Nicoll Highway — an Under-Designed Deep Excavation and a 2004 Collapse That Killed 4
At about 15:30 on 20 April 2004, a 33-metre-deep braced excavation for Singapore’s Circle Line MRT, dug through soft marine clay beside the Nicoll Highway near Merdeka Bridge, collapsed inward without warning, killing four workers and injuring three. Over roughly ten minutes the temporary retaining walls buckled, a 100-metre stretch of the six-lane highway dropped into a crater some 30 metres deep and more than 100 metres across, and gas mains, water lines and the partly built tunnel structure were destroyed. The collapse was not an act of nature. The Committee of Inquiry traced it to two compounding design errors made by the contractor’s engineers — a geotechnical analysis that overestimated the clay’s strength, and a steel waler connection detailed at a fraction of its required capacity.
The excavation was the Tunnel Service Area cofferdam, dug between two diaphragm walls braced apart by ten levels of steel struts. The governing error was in the soil model. The designers used an effective-stress analysis — known on the project as Method A — to represent the undrained behaviour of Singapore’s soft marine clay. That method overestimated the clay’s undrained shear strength by roughly half, which in turn underestimated the bending moments and deflections the diaphragm walls would actually experience by a comparable margin. The wall was, in plain terms, designed for loads far smaller than the ones the ground would impose.

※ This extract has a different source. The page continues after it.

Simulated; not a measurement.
{"formula": "CePmCl5", "space_group": "P2_1/m", "property": "refractive index and optical absorption", "method": {"name": "r²SCAN+U by independent particles, moved to HSE06's gap, without excitons, local fields, phonons or spin–orbit coupling", "program": "our DFT code", "known_error": "We have no test on magnets or with 4f electrons held in the core, and in our tests on 54 other crystals with direct gaps over 1.2 eV, it missed the refractive index measured below the gap by 3% on average."}, "notes": ["Spin–orbit coupling, which is left out, splits a partly filled f shell, and may change the gap and this spectrum markedly.", "The onsets share the error of HSE06's gap. We have no test on such magnets, and in our tests on 44 magnetic insulators of 3d metals HSE06 missed the measured gap by 0.7 eV on average.", "Coordinates of k are in the reciprocal axes of the conventional cell.", "The remaining notes are on the crystal's structure and ground state.", "Pm is calculated as trivalent, with its 4f electrons held in the core, so their moment and levels are left out. Its PAW file is pslibrary's, regenerated with an added f projector that was set by agreement with VASP.", "Going by its neighbours Nd and Sm, Pm is probably divalent in salts such as its diiodide, but is held trivalent here. This crystal's salt-forming anions can't take three electrons from each Pm, so it may really hold Pm²⁺, with another gap, volume and energy, or lie above a mixture that does.", "r²SCAN+U can choose the wrong magnetic order, or give one to a crystal that really has none."], "caution": "Some of these results are doubtful; see the notes after them.", "values": {"refractive_index_at_long_wavelengths": 2.15, "electronic_permittivity": 4.63, "refractive_index_at_589_nm": 1.82, "refractive_index_at_589_nm_by_polarisation": {"at 29° from b": 1.36, "at 40° from c": 1.89, "at 46° from a": 2.14}, "birefringence_at_long_wavelengths": 0.485, "birefringence_at_589_nm": 0.782, "abbe_number": null, "onset_of_direct_absorption_at_1_per_μm_eV": 1.5, "onset_above_band_gap_eV": 0.49, "onset_of_direct_absorption_at_10_per_μm_eV": 1.58, "direct_absorption_at_589_nm_per_μm": 0.95, "efficiency_of_an_ideal_solar_cell_0.5_μm_thick_by_direct_absorption_percent": 15.8}, "structure": {"cell": {"a": 7.348, "b": 4.076, "c": 12.719, "beta": 91.55}, "sites": [["Ce", "2e", 0.0614, 0.25, 0.3353], ["Pm", "2e", 0.5735, 0.25, 0.8428], ["Cl", "2e", 0.1524, 0.25, 0.5674], ["Cl", "2e", 0.3168, 0.25, 0.0135], ["Cl", "2e", 0.657, 0.25, 0.6285], ["Cl", "2e", 0.667, 0.25, 0.2248], ["Cl", "2e", 0.9525, 0.25, 0.8278]], "relaxed_in": "r²SCAN+U (U = 1 eV on Ce)", "starting_structure": "a calculated one from the Alexandria database"}, "ground_state": {"method": "r²SCAN+U", "program": "our DFT code", "energy_above_hull_meV_per_atom": 0, "magnetic_order_without_the_4f_moments_of_Pm": "ferromagnetic", "kind_of_order_is_decided_in_this_method": false}, "notes_on_the_results": {"notes": ["Every transition is moved up by 0.99 eV, which makes the least direct gap 1.50 eV, as in HSE06. The band gap in HSE06 is 1.00 eV, and without a phonon or the flip of a spin nothing is absorbed between the two.", "The transition across r²SCAN+U's least direct gap, at the zone-boundary point k = (0.5, 0, −0.5), is weak: its Kane energy 2|p|²/m is 0.03 eV, as a mean over polarisations. That is summed over the 2 transitions within about 0.03 eV of the lowest. The first transition at that point whose mean Kane energy is 1 eV or more lies 1.66 eV higher. But absorption is strong just above that gap, so the transition across the least direct gap doesn't describe the edge.", "Some polarisation reaches 1 per μm at 1.50 eV, and at 1.60 eV all of them do, a spread of 0.10 eV. The first polarisation lies at 4° from b and the last at 35° from c, 89° apart.", "Up to 8 eV, the mean ε₂, smoothed by 0.1 eV, has peaks of 4.7 at 1.7 eV, 3.2 at 3.2 eV and 1.6 at 4.0 eV.", "Light of 589 nm lies above the direct gap, so the index there is the real part of a complex one, which we haven't tested and which can change fast with the wavelength. The mean index rises by 0.6937 from 656 to 486 nm, for an Abbe number of 1.2, which doesn't count, since the crystal absorbs at or near those wavelengths.", "Sunlight (AM1.5G) offers 48.0 mA/cm² above the band gap of 1.00 eV, of which a film 500 nm thick on a mirror, with no reflection at its front, absorbs 24.6 by direct transitions. With only the radiative loss of a perfect absorber with that gap, a film's efficiency would be 15.8%. That is as uncertain as the absorption near the edge.", "The shift exceeds the gap that it corrects, so the strength of the absorption near the edge is uncertain. Where that absorption is strong, the index is uncertain too, even at long wavelengths. In a magnet one shift for all transitions is crude, and those within an ion's own shell, which colour many such crystals, are missing. Its magnetic order, with its orbitals, has less symmetry than the given structure, and so adds to any difference between polarisations. Domains, or warmth, would average that part out. The 4f electrons of Pm are held in the core, so every transition from or to them is missing, and the real crystal can absorb light below these onsets. r²SCAN+U misplaces the f levels of Ce, so the transitions from or to them are unreliable.", "The remaining notes are on the crystal's structure and ground state.", "The magnetic order is undecided, since the lowest states are too close to rank with confidence.", "An order of the f orbitals shifts atoms by up to 0.03 Å, which is averaged out in the structure that is given."]}, "run_times": {"this_property": ["Our DFT code, HSE06 single point with band energies, with its SCF unconverged (14 atoms, 20 k-points, bands at 8 k-points, spin-polarised): 1.8 min on 16 vCPUs (Intel Xeon).", "Our DFT code, HSE06 single point with band energies (14 atoms, 20 k-points, bands at 8 k-points, spin-polarised): 20 min on 16 vCPUs (Intel Xeon).", "Our DFT code, r²SCAN+U single point with independent-particle optics, 2 runs (14 atoms, 100 k-points, spin-polarised): 3.5 min (1 k-point for the optics, 56 empty bands) and 20 min (103 empty bands, k·p interpolation between the k-points) on 16 vCPUs (Intel Xeon).", "Together these used 12 vCPU-hours."]}}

The second error sat in the connections. The horizontal waler beams that gathered the strut loads were joined to the diaphragm wall through a splay assembly stiffened by steel C-channels. The designers misread the stiff-bearing length under BS 5950 and credited the channels with an effective length factor of 0.7 where the unrestrained end conditions demanded 1.2 — leaving the connection at roughly 70 percent of the load it was assumed to carry. When the ninth-level struts took up their share of the load, the under-strength waler connections yielded, the walls deformed, the struts above were overloaded in turn, and the bracing unzipped in a progressive collapse.
The Committee of Inquiry, convened by Singapore’s Ministry of Manpower and reporting in 2005, concluded that the disaster was preventable and the product of human error and organisational failure, not unforeseeable ground. It became the canonical modern case of a deep braced excavation lost not to the soil’s caprice but to a soil-model assumption — and it permanently changed how Singapore designs, checks, monitors and supervises deep excavations.